The function that is being decorated should always fully cleanup whenever it encounters an exception so its safe to retry the operation. So if a function creates a DB object, commits, then creates another, the function must have a cleanup handler to remove the first DB object in the case that the second one fails. Assume any DB operation can throw a retriable error.

You may see some retry decorators at the API layers in Neutron; however, we are trying to eliminate them because each API operation has many independent steps that makes ensuring idempotency on partial failures very difficult.

Argument Mutation

A decorated function should not mutate any complex arguments which are passed into it. If it does, it should have an exception handler that reverts the change so it’s safe to retry.

The decorator will automatically create deep copies of sets, lists, and dicts which are passed through it, but it will leave the other arguments alone.

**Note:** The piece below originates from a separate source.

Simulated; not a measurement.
{"formula": "Ba2LaCo2TaO8", "space_group": "P2/m", "property": "effective masses", "method": {"name": "r²SCAN+U without spin–orbit coupling or phonons, as the bare bands' conductivity masses, averaged over each edge's carriers at 300 K", "program": "The DFT code and BoltzTraP2 26.3.1", "known_error": "We have no test on magnets, whose masses depend strongly on the functional and the U."}, "notes": ["A carrier's mass is the harmonic mean over directions.", "The distance to the next band is the least at one k-point, among the states within 0.1 eV of the edge.", "Spin–orbit coupling on its heavy atoms can change the masses markedly.", "The moments are held in their order, which a real crystal may have lost at 300 K. Another order, even of nearly the same energy, can halve or double a heavy mass.", "Values are capped at 50 mₑ. A heavier mass is only rough, and the interpolation's noise can make it far too light.", "These masses can depend strongly on the U, and with the same U two codes differed by a quarter in one of our tests. Real carriers in such a crystal may hop as small polarons, which are left out.", "The remaining notes are on the crystal's structure and ground state.", "In our tests on oxides, the gap in r²SCAN with a U missed measured ones by 0.5 eV on average, and was about as often too wide as too narrow.", "r²SCAN+U can choose the wrong magnetic order, or give one to a crystal that really has none.", "With a U, an order of the d orbitals can distort a crystal far more than it really does."], "caution": "Some of these results are doubtful; see the notes after them.", "values": {"electron_mass_mₑ": 0.47, "electron_masses_by_direction_mₑ": {"along b": 0.31, "along a": 0.31, "along c": "over 50"}, "electron_density_of_states_mass_mₑ": 1.1, "effective_density_of_conduction_states_at_300_K_per_cm3": 2.8e+19, "distance_to_the_next_conduction_band_of_its_spin_eV": 1.34, "hole_mass_mₑ": 1.4, "hole_masses_by_direction_mₑ": {"along a": 0.88, "along b": 1.0, "along c": "over 50"}, "hole_density_of_states_mass_mₑ": 4.3, "effective_density_of_valence_states_at_300_K_per_cm3": 2.3e+20, "distance_to_the_next_valence_band_of_its_spin_eV": 0.03}, "structure": {"cell": {"a": 4.033, "b": 4.026, "c": 11.835, "beta": 90.16}, "sites": [["Ba", "2m", 0.0066, 0, 0.3051], ["La", "1a", 0, 0, 0], ["Co", "2n", 0.4934, 0.5, 0.8459], ["Ta", "1h", 0.5, 0.5, 0.5], ["O", "1f", 0, 0.5, 0.5], ["O", "1g", 0.5, 0, 0.5], ["O", "2m", 0.4975, 0, 0.1308], ["O", "2n", 0.0031, 0.5, 0.8679], ["O", "2n", 0.4951, 0.5, 0.3351]], "relaxed_in": "r²SCAN+U (U = 2.3 eV on Co)", "starting_structure": "a calculated one from the Open Quantum Materials Database"}, "ground_state": {"method": "r²SCAN+U", "program": "dft", "energy_above_hull_meV_per_atom": 16, "magnetic_order": "antiferromagnetic"}, "notes_on_the_results": {"notes": ["Electrons: 0.31 mₑ along b, 0.31 along a and over 100000 along c, with a harmonic mean of 0.47. Their density-of-states mass, with all bands and valleys, is 1.08 mₑ. At the edge's own wavevector, the next band of its spin lies 1.42 eV higher. Among the states within 0.1 eV of the edge, that vertical distance falls to about 1.34 eV.", "Holes: 0.88 mₑ along a, 1.00 along b and 350 along c, with a harmonic mean of 1.40. Their density-of-states mass, with all bands and valleys, is 4.33 mₑ. At the edge's own wavevector, the next band of its spin lies 0.03 eV lower. Among the states within 0.1 eV of the edge, that vertical distance is no smaller.", "The gap of these bands, 0.79 eV, is well under HSE06's, 1.56, but HSE06 can overstate the gaps of such compounds, so either may be the nearer.", "The magnetic cell is twice as large as the crystal's primitive cell. That folds the bands, so the next band can be the same one, brought from another wavevector.", "The remaining notes are on the crystal's structure and ground state.", "The crystal's structure is within 0.1 Å of space group P4/mmm.", "The crystal's relaxation began in space group P4/mmm with 14 atoms in the primitive cell, and didn't keep that symmetry."]}, "run_times": {"this_property": ["r²SCAN+U single point with band energies, 7 runs (28 atoms, 100 k-points, spin-polarised): from 54 s (bands at 42 k-points) to 7.8 min (bands at 260 k-points) on 16 vCPUs, summing to 23 min.", "BoltzTraP2, band interpolation and Boltzmann transport (28 atoms, 8 bands, 773 irreducible k-points): 22 s on 4 vCPUs (Intel Xeon).", "Together these used 6.2 vCPU-hours."]}}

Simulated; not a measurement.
{"formula": "C16H16N2O4Zn", "space_group": "P2/c", "property": "effective masses", "method": {"name": "r²SCAN+rVV10 without spin–orbit coupling or phonons, as the bare bands' conductivity masses, averaged over each edge's carriers at 300 K", "program": "The DFT code and BoltzTraP2 26.3.1"}, "notes": ["A carrier's mass is the harmonic mean over directions.", "The distance to the next band is the least at one k-point, among the states within 0.1 eV of the edge.", "A density-of-states mass gives the effective density of states at 300 K, and can lie under the conductivity mass where a band isn't parabolic.", "Values are capped at 50 mₑ. A heavier mass is only rough, and the interpolation's noise can make it far too light.", "Coordinates of k are in the reciprocal axes of the conventional cell.", "The remaining notes are on the crystal's structure and ground state.", "The gap in r²SCAN+rVV10 is typically 20 to 30% too narrow, by our tests."], "caution": "Some of these results are doubtful; see the notes after them.", "structure": {"cell": {"a": 9.106, "b": 5.522, "c": 17.401, "beta": 114.65}, "sites": [["N", "4g", 0.1645, 0.1115, 0.3322], ["H", "4g", 0.043, 0.272, 0.5355], ["H", "4g", 0.0625, 0.1722, 0.4159], ["H", "4g", 0.2443, 0.3615, 0.5586], ["H", "4g", 0.2765, -0.0272, 0.7546], ["H", "4g", 0.2016, 0.1351, 0.6203], ["H", "4g", 0.2386, 0.1244, 0.0229], ["H", "4g", 0.4556, 0.2859, 0.8512], ["H", "4g", 0.4593, 0.3907, 0.07], ["Zn", "2e", 0, 0.3392, 0.25], ["C", "4g", 0.1452, 0.5001, 0.143], ["C", "4g", 0.1624, 0.3058, 0.5862], ["C", "4g", 0.1538, 0.0699, 0.4055], ["C", "4g", 0.2719, 0.0165, 0.8143], ["C", "4g", 0.2503, 0.096, 0.964], ["C", "4g", 0.3706, 0.1892, 0.8687], ["C", "4g", 0.3609, 0.233, 0.9458], ["C", "4g", 0.4584, 0.41, 0.0076], ["O", "4g", 0.059, 0.4372, 0.6823], ["O", "4g", 0.2072, 0.2973, 0.1473]], "relaxed_in": "r²SCAN+rVV10", "starting_structure": "a measured one from the Crystallography Open Database"}, "values": {"electron_mass_mₑ": 5.1, "electron_masses_by_direction_mₑ": {"at 27° from the normal to the bc plane": 2.8, "along b": 5.0, "at 6° from [10−1]": 30}, "electron_density_of_states_mass_mₑ": 4.7, "effective_density_of_conduction_states_at_300_K_per_cm3": 2.6e+20, "conduction_bottom_at": "zone-boundary point k = (0.5, 0.5, 0)", "distance_to_the_next_conduction_band_eV": 0.0, "hole_mass_mₑ": "over 50", "hole_masses_by_direction_mₑ": {"along c": 19, "along b": "over 50", "normal to the bc plane": "over 50"}, "hole_density_of_states_mass_mₑ": 23, "effective_density_of_valence_states_at_300_K_per_cm3": 2.8e+21, "valence_top_at": "near k = (0.5, 0.25, 0)", "distance_to_the_next_valence_band_eV": 0.0}, "ground_state": {"method": "r²SCAN+rVV10", "program": "dft", "energy_above_hull_meV_per_atom": 174, "magnetic_order": "none"}, "notes_on_the_results": {"notes": ["The valence band comes within 0.02 eV of its top at the zone-boundary point k = (0.5, 0.5, 0) too.", "Holes, whose edge lies at a point near k = (0.5, 0.25, 0): 19.4 mₑ along c, 160 along b and 1100 normal to the bc plane, with a harmonic mean of 51. Their band comes within 0.02 eV of that edge at the zone-boundary point k = (0.5, 0.5, 0), where the gap counts as direct. Their density-of-states mass, with all bands and valleys, is 22.9 mₑ. At the edge's own wavevector, the next band lies 0.05 eV lower. Among the states within 0.1 eV of the edge, that vertical distance falls to zero.", "A check of the slopes at some points suggests that the interpolation makes the holes about 9% too heavy.", "The remaining notes are on the crystal's structure and ground state.", "The crystal's relaxation moved far from the starting structure.", "Its volume ends 8% smaller than in the measured structure from which it began. The calculation leaves out thermal and zero-point expansion."], "on_the_method": {"known_error": "We have no test on bands as narrow as its electrons' and holes', whose masses depend strongly on the functional, and whose real carriers often hop as small polarons."}}, "run_times": {"this_property": ["r²SCAN+rVV10 single point with band energies, 6 runs (78 atoms, 12 k-points): from 10 s (bands at 1 k-point) to 92 s (bands at 320 k-points) on 16 vCPUs (AMD EPYC), summing to 5.6 min.", "BoltzTraP2, band interpolation and Boltzmann transport (78 atoms, 8 bands, 291 irreducible k-points): 4 s on 4 vCPUs (AMD EPYC).", "Together these used 90 vCPU-minutes."]}}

Retrying to Handle Race Conditions

One of the difficulties with detecting race conditions to create a DB record with a unique constraint is determining where to put the exception handler because a constraint violation can happen immediately on flush or it may not happen all of the way until the transaction is being committed on the exit of the session context manager. So we would end up with code that looks something like this:

from neutron.db import api as db_api

def create_port(context, ip_address, mac_address):
    _ensure_mac_not_in_use(context, mac_address)
    _ensure_ip_not_in_use(context, ip_address)
    try:
        with db_api.CONTEXT_READER.using(context):
           port_obj = Port(ip=ip_address, mac=mac_address)
           do_expensive_thing(...)
           do_extra_other_thing(...)
           return port_obj
    except DBDuplicateEntry as e:
        # code to parse columns
        if 'mac' in e.columns:
            raise MacInUse(mac_address)
        if 'ip' in e.columns:
            raise IPAddressInUse(ip)

def _ensure_mac_not_in_use(context, mac):
    if context.session.query(Port).filter_by(mac=mac).count():
        raise MacInUse(mac)

def _ensure_ip_not_in_use(context, ip):
    if context.session.query(Port).filter_by(ip=ip).count():
        raise IPAddressInUse(ip)

So we end up with an exception handler that has to understand where things went wrong and convert them into appropriate exceptions for the end-users. This distracts significantly from the main purpose of create_port.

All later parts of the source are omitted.